I do not know how to help but I have some things to say. I do not think you are asexual because you say that you think you would like to be with someone and maybe even do adult things. I thought it was funny you called it stuff because that's exactly what me and my gf call it. We ask if the other wants to do stuff.
When I was young (I am 48 now) I had so many questions for myself on how to act on a date. One day I met someone I liked very much and they liked me and I didn't have to do anything because I already liked what we were doing so I didn't need to think about it. This was significant to me because I had been on what felt like a lot of dates over the years and I was always so uncomfortable and worked so hard trying to plan every moment. I started to think that if you liked somebody then you didn't have to figure all those things out. It was just nice being with them.
I wish so much I had advice for you on getting dates but I was terrible at it myself. I am not sure I really had more than two or three in my life. The people I dated .. it was more like we met somehow and saw each other again and that kept up and it was a relationship.
If I can, I would like to say please don't be with somebody you don't like. I don't know if it's aspie and I do not mean to offend anyone, but I wonder if those of us who are awkward with dating and feel so uncomfortable while doing it, seem to think it must always feel uncomfortable so, we start thinking spending time with someone on an official date is the point of dating. I don't know if that made sense. What I mean is I wonder if some of us forget that the point is to meet someone we feel happy around.
I am easy to fool socially. I am literal and think other people are. This can be dangerous for us.
But to think of much happier things, when you meet someone you like and you want to be around them, things seem to figure themselves out. Suddenly you don't have to plan everything or wonder what you will say. You already have something to say or not say. Quiet is nice too.
For me the biggest problem in relationships has been communication. I always think the other person knows what I know and sees things the way I do so, if they do something I wouldn't, I think they are wrong. I had to learn that other people have their own minds and think their own thoughts.

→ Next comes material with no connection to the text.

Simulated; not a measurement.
{"formula": "TiV2W2", "space_group": "P2_1/m", "property": "relaxed structure and formation energy", "method": {"name": "r²SCAN", "program": "our DFT code", "known_error": "On magnetic metals in our tests, it missed measured formation enthalpies by 0.08 eV per atom and volumes by 2% on average. Its competing phases and elements may have used any of our builds. Put on one zero, their energies agreed within 0.13 meV per atom in nine of ten, but about one magnetic run in fifty ended in another state."}, "notes": ["A learned potential took the relaxation's first steps, and DFT finished it. No distortion of lower symmetry was looked for, except any that an order of spins or orbitals brings, so the crystal may be unstable against one.", "The values with spin–orbit coupling rest on a further run, with no atom moved and the spins started along c. All the others leave it out. In our tests on six compounds, our DFT code and VASP differed by 0.01 eV per atom on average in the coupling's effect on the formation energy.", "The hull is built from a list of measured and predicted phases of these elements, in the same method. Most of those were relaxed by a learned potential and then loosely by DFT, which in a few left the potential's cell as it was.", "In our tests the cohesive energies of 22 transition metals missed by 0.4 eV per atom on average, and a compound carries its elements' errors in proportion.", "The states at the Fermi level are averaged over about 0.1 eV.", "A label such as V1 counts that element's sites, in the structure's order.", "The formation energy is relative to ω-Ti (lower in r²SCAN than its usual form), bcc V and bcc W.", "Our list of phases has no other structure of this formula, so none was compared.", "r²SCAN can give a metal moments that are too large, or that the real one lacks, and can choose the wrong order."], "structure": {"cell": {"a": 5.146, "b": 4.39, "c": 6.782, "beta": 102.55}, "sites": [["Ti", "2e", 0.2438, 0.25, 0.253], ["V", "2e", 0.0571, 0.25, 0.8454], ["V", "2e", 0.8363, 0.25, 0.4514], ["W", "2e", 0.4446, 0.25, 0.651], ["W", "2e", 0.6568, 0.25, 0.0449]], "relaxed_in": "r²SCAN", "before_relaxation": {"source": "a calculated one from the Alexandria database", "space_group": "P2_1/m", "cell": {"a": 5.164, "b": 4.398, "c": 6.809, "beta": 102.32}, "sites": [["Ti", "2e", 0.2435, 0.25, 0.2525], ["V", "2e", 0.0561, 0.25, 0.8455], ["V", "2e", 0.8396, 0.25, 0.4525], ["W", "2e", 0.4432, 0.25, 0.6507], ["W", "2e", 0.6595, 0.25, 0.0457]]}}, "values": {"formation_energy_eV_per_atom": -0.016, "energy_above_hull_meV_per_atom": 51, "cohesive_energy_eV_per_atom": 6.01, "band_gap_eV": 0.0, "states_at_fermi_level_per_eV_per_atom": 1.05, "unenhanced_sommerfeld_coefficient_mJ_per_K2_per_mol_of_atoms": 2.48, "density_g_per_cm3": 11.49, "volume_Å3_per_atom": 14.96, "magnetic_order": "antiferromagnetic", "kind_of_order_is_decided_in_this_method": true, "net_moment_μB_per_formula_unit": 0.0, "formation_energy_with_spin_orbit_eV_per_atom": -0.005, "band_gap_with_spin_orbit_eV": 0.0, "states_at_fermi_level_with_spin_orbit_per_eV_per_atom": 1.05, "dimensions_of_bonding": 3, "is_polar": false, "nearest_neighbours_Å": {"V–W": 2.62, "Ti–W": 2.67}, "neighbours": {"Ti": "7 W at 2.67 to 3.10 Å and 7 V at 2.69 to 3.06 Å", "V1": "6 W (4 at 2.62 to 2.70 and 2 at 3.09 to 3.14 Å), 5 V (1 at 2.67, 2 at 3.11 and 2 at 3.18 Å) and 3 Ti (2 at 2.69 and 1 at 2.72 Å)", "V2": "5 W (4 at 2.64 to 2.71 and 1 at 3.13 Å), 5 V (1 at 2.67, 2 at 2.76 and 2 at 3.11 Å) and 4 Ti (1 at 2.73, 1 at 3.05 and 2 at 3.06 Å)", "W1": "6 V (4 at 2.62 to 2.66 and 2 at 3.13 to 3.14 Å), 5 W (1 at 2.66, 2 at 3.13 and 2 at 3.14 Å) and 3 Ti (1 at 2.67 and 2 at 2.71 Å)", "W2": "5 V (4 at 2.66 to 2.71 and 1 at 3.09 Å), 5 W (1 at 2.66, 2 at 2.71 and 2 at 3.13 Å) and 4 Ti (1 at 2.79, 1 at 3.04 and 2 at 3.10 Å)"}, "lowest_mixture_of_other_formulas": [{"formula": "V4W5", "space_group": "C2/m", "share_of_atoms": 0.72, "formation_energy_eV_per_atom": -0.09, "structure_is_from": "OQMD"}, {"formula": "Ti", "share_of_atoms": 0.16}, {"formula": "TiV2", "space_group": "I4/mmm", "share_of_atoms": 0.12, "formation_energy_eV_per_atom": -0.016, "structure_is_from": "Alexandria"}], "energy_above_that_mixture_meV_per_atom": 51}, "run_times": {"relaxation_and_ground_state": ["The learned potential PET-OMat, first guess at the structure, which DFT may not use (10 atoms): 10 s on 4 vCPUs (AMD EPYC).", "Our DFT code, r²SCAN single point, 2 runs (10 atoms): 14 s (224 k-points, light settings) and 22 s (60 k-points, spin-polarised) on 4 vCPUs (AMD EPYC).", "Our DFT code, r²SCAN single point, 17 runs (spin-polarised): from 10 s (10 atoms, 240 k-points, light settings) to 56 s (20 atoms, 288 k-points) on 16 vCPUs (AMD EPYC), summing to 7.7 min.", "Our DFT code, r²SCAN relaxation, 2 runs (spin-polarised, 6 steps): 29 s (10 atoms, 240 k-points) and 44 s (20 atoms, 140 k-points) on 16 vCPUs (AMD EPYC).", "Our DFT code, r²SCAN single point with band energies (20 atoms, 288 k-points, bands at 234 k-points, spin-polarised): 90 s on 16 vCPUs (AMD EPYC).", "Our DFT code, r²SCAN single point with density of states (20 atoms, 72 k-points, 576-point k-mesh for the density of states, spin-polarised): 43 s on 16 vCPUs (AMD EPYC).", "Our DFT code, r²SCAN+SOC single point with density of states (20 atoms, 72 k-points, 576-point k-mesh for the density of states): 3.0 min on 16 vCPUs (AMD EPYC).", "Together these used 3.8 vCPU-hours."]}}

I think the best thing, if you want to date and you seem to be saying that you might, is to wait and when you meet someone you like being around, spend more time with them. It's really nice. It's also less complicated that way. Arranging formal dates, I do not know, maybe it already means the two of you aren't fitting so well. But that might not be true. People are all different and the formality of a proper date with a time and place might be very nice for some people.
If you are able to meet a person you like and you feel like you want to see them again, my advice is to be careful and not spend time alone together until you have seen each other a few times and it seems you are getting to know each other. Also, you do not have to do anything you feel uncomfortable doing and, this part I think is important, if you like doing something in a certain way, it's okay. Some people do not like holding hands but very much enjoy the pressure of leaning up against somebody else. It's whatever makes you happy and it is okay if the other person does not understand but they should never make fun of you for it. I would say that is a sign you should not be around them.
I hope something I am saying is helping but if not please keep talking about your thoughts on dating. Maybe someone else will say something better.